On June 18, the FCA announced proposals to make permanent its ban on the mass-marketing of speculative illiquid securities, including speculative mini-bonds, to retail investors—like those at the center of the London Capital & Finance investigation. The FCA said it introduced the ban without consultation in January following concerns that speculative mini-bonds were being promoted to retail investors who neither understood the risks involved nor could afford the potential financial losses.
“We know that investing in these types of products can lead to unexpected and significant losses for investors,” said Sheldon Mills, interim executive director of strategy and competition at the FCA. “Since we introduced the marketing ban, we have seen evidence that firms are promoting other types of bonds which are not regularly traded to retail investors.
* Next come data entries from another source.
First-principles data

## W3HfS8 [#187]
PBE results
density of states within about 0.4 eV of the Fermi energy: 0.099 states/eV per atom

## Ga7Sb6As [#160]
PBE results
density of states within about 0.4 eV of the Fermi energy: 0.050 states/eV per atom

## Mo9PtNiCu [#99]
PBE results
density of states within about 0.4 eV of the Fermi energy: 0.756 states/eV per atom

## VW2MoSi8 [#10], ε_biax = +1% in the (010) plane
r²SCAN results
density of states within about 0.4 eV of the Fermi energy: 0.241 states/eV per atom
elastic strain energy: 4.598 meV/atom
avg. in-plane stress (+ = tension): 5.455 GPa

## HfZr2TaTe8 [#10]
PBE+D3(BJ) results
density of states within about 0.4 eV of the Fermi energy: 0.426 states/eV per atom

## ZrTi3Si8 [#21]
LAK results
density of states within about 0.4 eV of the Fermi energy: 0.318 states/eV per atom

## HfZr2Nb2O10 [#166], biaxially strained by +2% in the (0001) plane, cell otherwise fixed
PBE results
remark: doubtful
density of states within about 0.4 eV of the Fermi energy: 0.527 states/eV per atom

## Fe3IrPt3Ni5 [#47]
LDA results
density of states within about 0.4 eV of the Fermi energy: 1.075 states/eV per atom
spin polarisation in the vicinity of the Fermi level: -37.19 %
max. atomic spin moment m_s: 2.909 μB

## NbMoPt4Si6 [#6]
PBEsol results
density of states within about 0.4 eV of the Fermi energy: 0.220 states/eV per atom

## In3SbBi2 [#25]
LAK results
remark: doubtful
density of states within about 0.4 eV of the Fermi energy: 0.223 states/eV per atom

## W3NbSe3Te5 [Pm]
r2SCAN+rVV10 results
density of states within about 0.4 eV of the Fermi energy: 0.301 states/eV per atom

## Pt3CoSi4 [#11], ε_biax = +3% in the (010) plane
LDA results
density of states within about 0.4 eV of the Fermi energy: 0.275 states/eV per atom
elastic strain energy: 18.61 meV/atom
avg. in-plane stress (+ = tension): 6.556 GPa

## Cr3SnO [P-4m2]
r²SCAN results
density of states within about 0.4 eV of the Fermi energy: 0.550 states/eV per atom
max. atomic spin moment m_s: 3.434 μB

## Co3Ir2Si10 [#166], ε_biax = -0.8% in the (010) plane
PBE results
density of states within about 0.4 eV of the Fermi energy: 0.335 states/eV per atom

## MnAu [#221], in the MnZn lattice
AM05 results
density of states within about 0.4 eV of the Fermi energy: 0.621 states/eV per atom
max. atomic spin moment m_s: 3.185 μB
experiment: unstrained MnAu (distorted CsCl type, P4/mmm): ordered moment = 3.5 μB (for Mn)

## Fe8Co5Pd3 [Cmm2]
PBE results
density of states within about 0.4 eV of the Fermi energy: 0.825 states/eV per atom
spin polarisation in the vicinity of the Fermi level: -61.52 %
max. atomic spin moment m_s: 2.872 μB

## Co4N [#221], nonmagnetic calculation
LDA results
density of states within about 0.4 eV of the Fermi energy: 2.203 states/eV per atom

## Nb3ReS4Se4 [P3m1], at 4 GPa
PBEsol results
density of states within about 0.4 eV of the Fermi energy: 0.685 states/eV per atom

## SnPbSi [#156]
PBE results
density of states within about 0.4 eV of the Fermi energy: 0.445 states/eV per atom

## Co3NiSi8 [Cmmm]
r²SCAN results
density of states within about 0.4 eV of the Fermi energy: 0.249 states/eV per atom

## Sn5Si7 [#8], ε_biax = -1% in the (001) plane
r2SCAN+SOC results
density of states within about 0.4 eV of the Fermi energy: 0.067 states/eV per atom

## Ru4IrCu3Al6 [Amm2], +1.5% biaxial strain in the (001) plane
r²SCAN results
density of states within about 0.4 eV of the Fermi energy: 0.468 states/eV per atom
elastic strain energy: 6.671 meV/atom
avg. in-plane stress (+ = tension): 5.309 GPa

## Mo2Nb4C3N3 [#156]
LDA results
density of states within about 0.4 eV of the Fermi energy: 0.325 states/eV per atom

## CoNi2B3 [#38], ε_biax = +3% in the (001) plane
PBE results
density of states within about 0.4 eV of the Fermi energy: 0.425 states/eV per atom
elastic strain energy: 18.84 meV/atom
avg. in-plane stress (+ = tension): 12.07 GPa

We are very concerned about this, and so we have proposed extending the scope of the ban.”
According to the FCA, the ban “will apply to the most complex and opaque arrangements where the funds raised are used to lend to a third party, or to buy or acquire investments, or to buy or fund the construction of property.” Exemptions include listed bonds that are regularly traded, companies that raise funds for their own commercial or industrial activities, and products that fund a single U.K. income-generating property investment.
The FCA said the ban “will mean that products caught by the rules can only be promoted to investors that firms know are sophisticated or high net worth. Marketing material produced or approved by an authorized firm will also have to include a specific risk warning and disclose any costs or payments to third parties that are deducted from the money raised from investors.”
The FCA has limited powers over the issuers of speculative mini-bonds who are usually unauthorized but can act when an authorized firm approves or communicates a financial promotion or directly advises on or sells these products.